Grave Yard, Graigue, Co. Galway
Co. Galway |
Burial Grounds
Beneath the fairways of a golf course north of Loughrea, Co. Galway, lies a children's burial ground that has effectively ceased to exist above ground, while remaining stubbornly present on the historical record.
No headstone, no boundary wall, no depression in the turf marks the spot today, yet the site was real enough to be recorded on the Ordnance Survey six-inch maps, those meticulous nineteenth-century documents that catalogued Ireland's landscape in a period before so much of it was quietly rearranged.

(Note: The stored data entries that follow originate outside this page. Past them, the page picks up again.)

DFT-r2SCAN run on trigonal Y3Ir2 intermetallic (P-3m1, trigonal) finished: mean interband ε2 from 800 to 2500 nm = 20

First-principles data

Crystal	Symmetry	Case	Theory	Remark	net magnetic moment μ [μB per atom]	experiment
SrLaFe2O6	P4/mmm	spins ferromagnetic	WC	-	0.64	-
Fe2Co3Ni3	Fmmm	-	GGA-PBE	-	1.49	-
VTaO4	I41md	+2% biaxial strain in the (001) plane	revTPSS	-	0.33	-
RuRhCo2	P3m1	-	GGA-PBEsol	doubtful	0.75	-
NaMnH4	Cmmm	-	PW91	-	0.48	-
Mn2BiCl	P-6m2	-	r²SCAN	-	0.00	-
MnPS3	C2/m	-0.8% biaxial strain in the (001) plane	DFT-LDA	-	0.00	-
CrWN2	P-62m	-	revPBE	-	0.38	-
MnFeNi2	Pmmm	-	PW91	-	1.91	-
Ca5HfMn4O15	R-3m	-	PBE+U	-	0.00	-
LiFeTiO4	C2	-	PBE0	-	0.00	LiFeTiO4 (spinel, Fd-3m): saturation moment per atom = 0.02 μB (quenched from 1000 °C)
Fe6PtO8	C2/m	-	PBE+U	-	0.00	-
Computed values

Formula	Space group	Method	Bulk modulus [GPa]
SmGa$_{2}$	P6/mmm	r2SCAN	80
Sc$_{11}$CrW$_{12}$O$_{48}$	P2/m	r2SCAN+U	219
Sc2InSe4	Cmcm	r2SCAN+rVV10	62
Sc2InN	P63/mmc	r2SCAN	109
La$_{5}$AsSe$_{4}$	I4/mmm	r2SCAN+rVV10	75
CaAu$_{3}$Sn$_{2}$	C2/m	r2SCAN	78
Mg2HgSe3	Cc	r2SCAN+rVV10	51
ordered Hf$_{2}$In$_{2.5}$Al$_{0.5}$	P4/m	r2SCAN+rVV10	106
V3Pd5	Pbam	r2SCAN	168
La$_{5}$Pb$_{2}$Sb	Pbam	r2SCAN+rVV10	48
CaNi4Zn	P-6m2	r2SCAN+rVV10	130
LaPd2Si2	I4/mmm	r2SCAN	128
BaLaTi2O6	P4/mmm	r2SCAN	189
Ni2TiIn	Fm-3m	r2SCAN	164
ordered InAs$_{0.5}$P$_{0.5}$	P$\bar{4}$m2	r2SCAN+rVV10	65
Co$_{6}$AlSi	P4/mmm	r2SCAN	208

DFT results

PBEsol0 gives tin carbide (space group #156) (biaxial ε∥ = +1.6%, (0001) plane) a calculated band gap of 2.03 eV.
PET-MAD-S 1.6 (machine-learned potential) gives B3N2P (space group #119) (biaxial ε∥ = +1.5%, (110) plane) a strain energy per atom of 6.646 meV atom⁻¹ and a half-trace of the in-plane stress tensor (compression negative) of 9.120 GPa.
HSE06 gives Zr3Sc3Ru2Rh4 (space group #139) a cell volume per atom of 16.9 A^3/atom.
HSE12s gives Hf2InN (space group #166) a calculated band gap of 0.00 eV.
HISS gives Zr5Hg (space group #123) (at the lattice parameters of Zr5Zn) (remark: without LO-TO splitting) a maximum zone-center phonon frequency (no LO-TO splitting) of 213 cm⁻¹.
PET-OMat-S (machine-learned potential) gives TiRh4Zn2Ge (space group #123) a Hill-averaged shear modulus GH of 68.43 GPa, a VRH Young's modulus of 182.9 GPa, an elastic constant C11 of 287.1 GPa, an elastic constant C12 of 112.3 GPa, an elastic constant C13 of 156.7 GPa and an elastic constant C33 of 250.1 GPa.
r²SCAN0 gives Cu2HgGeSSe3 (space group #8) (under 2 GPa) a cell volume per atom of 21.6 A^3/atom.
LAK predicts that AgS2 (space group #205) has a DOS near EF (about ±0.4 eV) of 0.464 states/eV per atom.
r2SCAN predicts that K2PtSe2 (space group #71) (strained +2.25% in shear between [100] and [010]) has a static relative permittivity of 9.1.
r²SCAN+rVV10 gives YZr3Co6Al2 (space group #160) a cell volume per atom of 14.4 A^3/atom.
TPSS gives TaWMo2P4 (space group Amm2) a DOS near EF (about ±0.2 eV) of 0.379 states/eV per atom.
PBEsol predicts that CdZnTe2 (space group P3m1) has an energy relative to the R3m phase of 4.74 meV atom⁻¹.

Formula & Theory & Remark & Work function Φ of the detached electrode [eV] & Work per unit area to separate the interface without relaxation [J m-2] \\
\hline
Ga3Cu on amorphous ZrO2 & r2SCAN & a learned potential made the glass & 4.25 & 0.683 \\
a-ZrO₂ with a Ti₃Mo overlayer & r2SCAN & a learned potential made the glass & 3.67 & 4.29 \\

Calculated properties

Heusler Ni2MnSn (space group Fm-3m), (110) surface, 8.6 Å film / PBE / workfunction: 4.4 eV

Simulation summary

Crystal & Functional & Remark & Reaction energy with each species adsorbed separately [eV] \\
\hline
the reaction NH2* + O* → NH* + OH* on Ni(111) & RPBE//rev-vdW-DF2 & not checked against measurements & -0.05 \\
## monoclinic Cu₅ThSb₃ (No. 11)
r²SCAN+rVV10 results
formation energy: -0.28 eV per atom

compound & symmetry & system & expt. & theory & computed E$_{g}$^dir [eV] \\
\hline
diamond (C) & - & - & smallest direct gap = 7.3 eV (diamond, 298 K) & WC & 5.600 \\
antifluorite Na$_{2}$Se & #225 & biaxially strained by +2% in the (001) plane & - & GW (G0W0@PBE) & 3.548 \\
AlBN$_{2}$ & #160 & uniaxial [0001] strain of +1% & - & DFT-r2SCAN & 4.577 \\
BeO & #136 & - & BeO (wurtzite, P63mc): band gap = 10.5 eV (approximate value) & DFT-PBEsol & 7.087 \\
GaBr3 & R-3c & - & - & HSE06@PBE & 1.595 \\
RbO3I & R3m & - & optical gap = 4.0 eV (at an unstated temperature) & HSE06@PBE & 3.843 \\
FeSi-type RuSi & P213 & - & band gap = 0.26 eV (electrical transport) & DFT-r2SCAN & 0.396 \\
KNa$_{2}$Sb & #225 & at p = 3 GPa & KNa2Sb (cubic, Fm-3m): band gap = 1.0 eV (p-type photocathode) & DFT-PBEsol & 1.279 \\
DFT results

When monoclinic potassium ruthenium bromide K2RuBr6 (space group C2/m) is calculated with PBEsol, the volume per atom is 29.2 Å³/atom.

When a substitutional Cd impurity at the Cu site in tetragonal intermetallic YScAgCu (space group P4mm) (substitution level 1/8) is calculated with PBEsol, the substitutional energy is 0.02 eV.

When the neutral Mg vacancy in orthorhombic cesium magnesium zinc arsenide CsMg2Zn2As3 (space group Pmmm) (simulation box of 32 atoms) is calculated with HSE06, the calculated maximum gap around the Fermi energy is 1.256 eV and the calculated HOMO-LUMO energy gap ΔEHL is 0.000 eV.

When the (110) surface of CuGeP2 (space group I-42d) (3.7 Å film) is calculated with HSE06, the density of electronic states g(E) within roughly 0.2 eV on either side of the Fermi level is 0.343 states/eV per atom.

We ran AM05 on the neutral Ir vacancy in cubic intermetallic Ir3In7 (space group Im-3m) (simulation box of 40 atoms) and found that its calculated HOMO-LUMO energy gap ΔEHL is 0.000 eV.

When a substitutional Mo impurity at the Bi site in rhombohedral Ba2BiTaO6 (substitution level 1/4) is calculated with r2SCAN (remark: doubtful), the largest atomic spin magnetic moment is 1.956 μ_B.

We ran r2SCAN on a substitutional Zr impurity at the Ti site (7-fold site) in tetragonal titanium telluride Ti5Te4 (space group I4/m) (substitution level 1/15) and found that its density of electronic states g(E) within roughly 0.4 eV on either side of the Fermi level is 0.843 states/eV per atom.

We ran GFN1-xTB (tight binding) on Nb substituting for Ti in TiMoS4 (space group P-6m2) (11.1% Nb) (remark: doubtful: it relaxed to a cell whose proportions differ from the given one's by over 8%) and found that its density of electronic states g(E) within roughly 0.4 eV on either side of the Fermi level is 0.406 states/eV per atom.

We ran r2SCAN on monoclinic AgSbSeS2 (space group Cm) and found that its D_calc is 4.834 g/cc, its mean nearest-neighbour distance is 2.499 Å, its cell parameter a is 14.63 Å, its cell parameter along the b axis is 3.844 Å, its c-axis lattice parameter is 9.767 Å and its β angle of the conventional unit cell is 111.2 degrees.

We ran SOGGA on monoclinic intermetallic Mg8YAg4 (space group C2/m) and found that its density of electronic states g(E) within roughly 0.4 eV on either side of the Fermi level is 0.498 states/eV per atom.

When the neutral Sc vacancy (next to 2 Se) in monoclinic Sc6Te2Se (space group C2/m) (simulation box of 27 atoms) is calculated with rev-vdW-DF2, the density of electronic states g(E) within roughly 0.4 eV on either side of the Fermi level is 0.925 states/eV per atom.

When tetragonal intermetallic MnReIr8 (space group P4/m) is calculated with r2SCAN, the volume per atom is 14.2 Å³/atom.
First-principles data

* NASICON-type NaMo2(PO4)3: r²SCAN+rVV10 formation energy -2.30 eV/atom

Q: What does MACE-MPA-0 (machine-learned potential) give for Y2RuSi (P4/mmm)?
A: The elastic constant C$_{44}$ is 38.62 GPa, the Poisson's ratio ν$_H$ in the Hill approximation is 0.353, the polycrystalline P-wave velocity is 4.600 km/s, the transverse acoustic velocity v$_T$ in polycrystalline form is 2.194 km/s and the Debye temperature from elastic wave velocities is 266.8 K.

Task: estimate the DFT (PBEsol) result for MgSe (P4$_2$/mnm, no. 136).
Answer: elastic constant C$_{11}$ 39.56 GPa, elastic constant C$_{12}$ 42.71 GPa, elastic constant C$_{13}$ 39.52 GPa, elastic constant C$_{33}$ 77.03 GPa and elastic constant C$_{44}$ 12.48 GPa

Task: estimate the HSE06 hybrid DFT result for LaYCu2 (Amm2) (on the lattice of LaYPd2).
Answer: theoretical E$_g$ 0.0 eV

Q: What does DFT-LDA give for L12 Ni$_3$Fe ((001) in-plane biaxial strain of +2.4%) (remark: without LO-TO splitting)?
A: The highest Γ-point phonon frequency is 287 cm^-1.

Task: estimate the r2SCAN+D4 result for Ga$_2$Al$_4$P$_3$As$_3$ (P3m1, no. 156) (remark: without LO-TO splitting).
Answer: highest Γ-point phonon frequency 467 cm^-1

Q: What does r2SCAN meta-GGA give for Sr$_3$P$_2$ (C2/m, no. 12)?
A: The highest Gamma-point phonon wavenumber of the calculated cell is 289.7 cm^-1.

Task: estimate the MACE-MPA-0+D3(BJ) (machine-learned potential) result for CaPbGa2O5 (Cm).
Answer: transverse acoustic velocity v$_T$ in polycrystalline form 2.641 km/s and Debye temperature from elastic wave velocities 373.4 K

Task: estimate the PET-OMat-S (machine-learned potential) result for SrCaPd$_2$Zn (Imm2, no. 44).
Answer: mean atomic volume 23 Å³/atom

Task: estimate the HSE06 hybrid DFT result for Li4ZnN2 (R-3m).
Answer: theoretical E$_g$ 2.1 eV

Task: estimate the N12 result for CdTa$_2$O$_6$ (Imm2, no. 44).
Answer: average electronic part of the relative permittivity 5.590 and zero-frequency electronic refractive index (directional average) 2.364

Task: estimate the DFT (PBEsol) result for Zn$_2$SeSF$_2$ (P1, no. 1).
Answer: mean atomic volume 20 Å³/atom

Task: estimate the DFT (PBEsol) result for LaSnSbSe6 (P312).
Answer: mean atomic volume 29 Å³/atom

Task: estimate the DFT-LDA result for LiBeP (R-3m).
Answer: mean atomic volume 13 Å³/atom
Experimentally, LiBeP (P4/nmm) has a volume of 13.15 Å³/atom (diffraction).

Task: estimate the DFT-LDA result for HfZrBr$_5$Cl (Cm, no. 8) (remark: doubtful: it includes the strain energy of another functional's geometry).
Answer: enthalpy of mixing ΔH$_{mix}$ from the Amm2 end members Zr$_2$Br$_5$Cl and Hf$_2$Br$_5$Cl -3.643 meV atom⁻¹

Q: What does r2SCAN meta-GGA give for NaSr$_2$AsO (P4/mmm, no. 123)?
A: The mean atomic volume is 23 Å³/atom.

Task: estimate the HSE06 hybrid DFT result for ordered Zn$_{0.25}$Hg$_{0.75}$Te (Amm2, no. 38).
Answer: mean atomic volume 34 Å³/atom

First-principles data

Calculations on the etch step (*Si)2(*SiF)Si• + SF6(g) → (*Si)2(*SiF)SiF + SF5(g) (the dangling bond taking F from SF6) on Si(100)-(2×1), with one F on each dimer atom (1.18 nm² cell) with r2SCAN+rVV10 (remark: not checked against measurements) yield an adsorption energy before reaction (negative if bound) of -0.31 eV and a reaction energy (from the separated reactants to the separated products) of -1.35 eV.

Calculated properties

1. Ni$_2$Al (Pnma): DFT (r2SCAN) average Bader volume of Ni 14.2 Å^3, average Bader volume of Al 5.3 Å^3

Computed values

| compound | symmetry | system | method | result |
|---|---|---|---|---|
| GaScO3 | R32 | - | MACE-MPA-0 (machine-learned potential) | average volume per atom 11.0 Å^3/atom |
| RuCuAl | I4mm | - | PET-OMAD-S (machine-learned potential) | elastic stiffness coefficient c44 108.1 GPa; Poisson's ratio (Hill) 0.360 |
| HfVSi4 | Amm2 | +6.75% shear strain between [100] and [010] | revPBE | mean density of states in a window of roughly ±0.2 eV centred on EF 0.555 states/eV per atom |
| ordered Mg0.5Hg0.5Te5 | C2/m | - | r2SCAN+D3(BJ) | mean density of states in a window of roughly ±0.4 eV centred on EF 0.288 states/eV per atom |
Calculated properties

formula; space group; theory; result
EuMg2Al2N4; Cm; r2SCAN; "Vzz(Eu) -3.69 ×10²¹ V/m²; Eu quadrupolar asymmetry parameter ηQ 0.88; magnitude of the Eu quadrupole coupling constant 80.6 MHz; highest Eu NQR frequency 21.7 MHz"
monoclinic La3Pd4Zn2; C2/m, monoclinic; r2SCAN; "reflectivity (450 nm) 44 %; reflectivity (550 nm) 44 %; reflectivity (633 nm) 53 %; reflectivity (650 nm) 55 %"
BaCeCl5; C2/c; r²SCAN+U; "Vzz(Ba) 4.43 ×10²¹ V/m²; Ba quadrupolar asymmetry parameter ηQ 0.19; magnitude of the Ba quadrupole coupling constant 25.3 MHz; highest Ba NQR frequency 12.7 MHz"
tetragonal CaNi4Ga8; I4/mmm, tetragonal; r2SCAN; "single-crystal elastic constant C11 226 GPa; single-crystal elastic constant C12 80.4 GPa; single-crystal elastic constant C13 65.4 GPa; single-crystal elastic constant C33 218 GPa; single-crystal elastic constant C44 62.3 GPa; single-crystal elastic constant C66 61.2 GPa"
Zr3TaV8; R3m; r2SCAN; "⟨q_Bader⟩(Zr) 1.04 e; ⟨q_Bader⟩(Ta) -0.10 e; ⟨q_Bader⟩(V) -0.38 e"
hexagonal LaRh6Sn3Si; P-6m2, hexagonal; r2SCAN; "Vzz(La) -4.25 ×10²¹ V/m²; La quadrupolar asymmetry parameter ηQ 0.00; magnitude of the La quadrupole coupling constant 21.2 MHz; highest La NQR frequency 4.53 MHz; Vzz(Sn) 12.0 ×10²¹ V/m²; Sn quadrupolar asymmetry parameter ηQ 0.56"
orthorhombic CaLaGa2; Amm2, orthorhombic; r2SCAN; "imaginary dielectric function ε2 (interband only) at 0.5 eV 32; imaginary dielectric function ε2 (interband only) at 0.75 eV 26; imaginary dielectric function ε2 (interband only) at 1 eV 18; imaginary dielectric function ε2 (interband only) at 1.25 eV 25; imaginary dielectric function ε2 (interband only) at 1.5 eV 23; imaginary dielectric function ε2 (interband only) at 2 eV 19"
monoclinic titanium pyroarsenate (TiAs2O7); C2/c, monoclinic; r2SCAN; "⟨q_Bader⟩(Ti) 2.45 e; ⟨q_Bader⟩(As) 2.91 e; ⟨q_Bader⟩(O) -1.18 e"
Compound, Space group, Case, Functional, Remark, Result
hexagonal NpTiU, #187, -, r2SCAN, -, density 16.07 g/cm³; cohesive energy 4.85 eV/atom; states at Fermi level 1.014 per eV per atom
monoclinic Ba3NNb5O14, #7, -, "HSE06, on the structure from r2SCANh, of the electrons alone, at long wavelengths", -, refractive index in HSE06 2.186; birefringence in HSE06 0.034
tetragonal AuCuSiTe4Zn, #82, -, r2SCAN, -, bulk modulus 56 GPa
Lu4GeAs3, Pm-3m, -, r2SCAN, -, energy of formation -1.43 eV per atom
cubic HfMo, #221, -, r2SCAN, -, energy of formation 0.06 eV per atom
tetragonal As4HgMgSi2, #82, -, a fit to the RPA's screening (on r2SCAN's bands), -, inverse range of the screening 1.19 Å⁻¹
tetragonal CrCuS4Ti, #91, -, r2SCAN+rVV10, -, bulk modulus 101 GPa
Li3Pt4Ge, R-3m, -, r2SCAN, -, energy of formation -0.63 eV per atom
rhombohedral AlMg6Na3O24P6, #167, -, "r2SCAN, of the electrons alone, at long wavelengths", -, refractive index 1.639; birefringence 0.017
D03 Co3Fe, -, -, G0W0@PBEsol, -, lifetime of electrons at 2 eV by G0W0 from PBEsol 2.5 fs; inelastic mean free path of electrons at 2 eV by G0W0 from PBEsol 2.0 nm; inelastic mean free path of electrons at 5 eV by G0W0 from PBEsol 1.2 nm; lifetime of holes at 2 eV by G0W0 from PBEsol 3.1 fs; inelastic mean free path of holes at 2 eV by G0W0 from PBEsol 0.6 nm; ratio of majority to minority electrons' paths at 2 eV by G0W0 from PBEsol 14.6
Pd3Si2, P21/m, (102) surface, r2SCAN, perhaps lowered by a distortion, surface energy 1.20 J/m²
triclinic MgNb6O16, #1, -, PBEsol, -, volume 11.7 Å³ per atom
rhombohedral F4N4Y5Zr, #166, -, r2SCAN+D4, -, net moment 0.00 μB per atom
tetragonal AuGaTe2, #122, -, HSE06+D3, -, calculated band gap 0.46 eV
tetragonal N5NbTi4, #87, -, r2SCAN, -, shear modulus 192 GPa; Young's modulus 475 GPa
hexagonal BaCu, #194, spin-orbit: if heavy, isotropic Eliashberg theory in r2SCAN, -, "superconducting temperature by isotropic Eliashberg theory in r2SCAN, with any correction for spin-orbit coupling 0.0 K"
At the GGA-PBEsol level, Al$_{0.67}$Sc$_{0.33}$N (wurtzite), Y content 16.7% of cation sites (stress-free, one quasi-random Al24Sc16Y8N48 cell, uniform polarization reversal through the layered hexagonal structure) shows a spontaneous polarization P$_s$ (half the switched charge along c) of 85.8 μC/cm2.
First-principles data

Formula; Symmetry; System; lab value; Theory; Result
Ba6Sc2Al4O15; P2/c; -; -; r2SCAN meta-GGA; "density 5.19 g/cc; energy relative to competing phases -11 meV/atom; E_coh 6.18 eV/atom"
La2O2(CO3) (lanthanum oxycarbonate); #15; -; -; r2SCAN meta-GGA; "density 5.34 g/cc; energy relative to competing phases -83 meV/atom; E_coh 6.76 eV/atom"
La2C3N6; #12; -; -; r2SCAN+rVV10; "density 4.06 g/cc; energy relative to competing phases -321 meV/atom; E_coh 6.44 eV/atom"
C8O4Se2; Pnnm; -; -; r2SCAN+rVV10; "density 2.60 g/cc; energy relative to competing phases 593 meV/atom; E_coh 5.61 eV/atom"
NbO(AsO4); P4/n; -; -; r2SCAN meta-GGA; "density 4.67 g/cc; energy relative to competing phases -49 meV/atom; E_coh 5.47 eV/atom"
Ni2ZnSi2; P-3m1; -; -; r2SCAN meta-GGA; "density 6.37 g/cc; energy relative to competing phases 17 meV/atom; E_coh 4.40 eV/atom; total DOS at the Fermi energy 0.22 per eV per atom"
CoTi; #221; spin polarization neglected; -; r2SCAN+rVV10; "density 6.96 g/cc; E_coh 5.21 eV/atom; total DOS at the Fermi energy 1.399 per eV per atom"
Ag2Ba3S4; #15; -; -; r2SCAN meta-GGA; "density 4.96 g/cc; energy relative to competing phases 43 meV/atom; E_coh 4.27 eV/atom"
Ni3Sn-type InTi3; -; -; -; r2SCAN meta-GGA; "density 5.97 g/cc; energy relative to competing phases 20 meV/atom; E_coh 4.29 eV/atom"
AgPd8; #139; -; -; r2SCAN meta-GGA; "density 11.66 g/cc; energy relative to competing phases 13 meV/atom; E_coh 3.97 eV/atom; total DOS at the Fermi energy 1.37 per eV per atom"
orthorhombic barium fluoride; -; -; "density 5.409 g/cm³ (orthorhombic); BaF2 (Fm-3m): cohesive energy 366.7 kcal/mol"; r2SCAN+rVV10; "density 5.54 g/cc; energy relative to competing phases -831 meV/atom; E_coh 5.55 eV/atom"
InSc2N; #194; -; -; r2SCAN meta-GGA; "density 5.30 g/cc; energy relative to competing phases 40 meV/atom; E_coh 5.14 eV/atom; total DOS at the Fermi energy 0.54 per eV per atom"
MgNa2Br2Cl2; #55; -; -; r2SCAN+rVV10; "density 2.98 g/cc; energy relative to competing phases 43 meV/atom; E_coh 3.32 eV/atom"
Na3CrF6 (sodium hexafluorochromate(III)); #14; -; -; r2SCAN+rVV10; "density 3.28 g/cc; energy relative to competing phases -41 meV/atom; E_coh 4.37 eV/atom"
Na12Co4GeO28C4P3; #1; -; -; r2SCAN+U; "density 3.22 g/cc; energy relative to competing phases 22 meV/atom"
Gd2K2Sb2Se9; #12; -; -; r2SCAN+rVV10; "density 5.36 g/cc; energy relative to competing phases -22 meV/atom; E_coh 3.89 eV/atom"
Pt2Te3; R-3m; -; -; r2SCAN meta-GGA; "density 10.34 g/cc; energy relative to competing phases -3 meV/atom; E_coh 4.05 eV/atom; total DOS at the Fermi energy 0.26 per eV per atom"
Fe2RbP2; #139; -; -; revTPSS; "density 4.67 g/cc; total DOS at the Fermi energy 0.67 per eV per atom"
Pu2Si3; Cmcm; -; Pu2Si3 (pseudo-AlB2 type, P6/mmm): density 8.77 g/cm³ (silicon vacancies on AlB2-type lattice, X-ray density); r2SCAN meta-GGA; "density 9.39 g/cc; energy relative to competing phases -1 meV/atom; E_coh 4.74 eV/atom; total DOS at the Fermi energy 0.48 per eV per atom"
Pd6CaAs; #225; -; -; r2SCAN meta-GGA; "density 9.81 g/cc; E_coh 4.03 eV/atom; total DOS at the Fermi energy 0.565 per eV per atom"
Rh2Sc3Y2; #12; -; -; r2SCAN meta-GGA; "density 5.35 g/cc; energy relative to competing phases 27 meV/atom; E_coh 5.06 eV/atom; total DOS at the Fermi energy 0.97 per eV per atom"
Cu2ZnSiS4 (copper zinc silicon sulfide); #7; -; Cu2ZnSiS4 (β, orthorhombic): density 3.981 g/cm³ (180 K, X-ray density); r2SCAN+rVV10; "density 4.08 g/cc; energy relative to competing phases -19 meV/atom; E_coh 4.06 eV/atom"
ReCrTa2; #225; spin polarization neglected; -; r2SCAN meta-GGA; "density 16.07 g/cc; E_coh 6.97 eV/atom; total DOS at the Fermi energy 0.534 per eV per atom"
hematite (ferric oxide); -; -; density 5.25 g/cm³ (hexagonal, 298 K), cohesive energy 4.97 eV per atom (rhombohedral, atomization enthalpy at 298 K, thermochemical cycle); r2SCAN meta-GGA; "density 5.33 g/cc; energy relative to competing phases -80 meV/atom; E_coh 5.25 eV/atom"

The burial ground at Graigue was rectangular in plan, measuring approximately twenty metres along its east-west axis and ten metres north to south, a modest but purposeful enclosure. It belongs to a category of site known in Irish as a cillín, an informal or unconsecrated burial ground used historically for unbaptised children, suicides, and others who, under Catholic practice, could not be interred in sanctified ground. These places were typically unassuming and situated at the margins of settled life, near old boundaries, laneways, or the edges of townlands, which made them vulnerable to agricultural change, development, and simple forgetting. At Graigue, the transition of the land to a golf course appears to have been the final act in the erasure of any surface trace, leaving only the cartographic evidence to confirm that something was once deliberately placed and bounded here.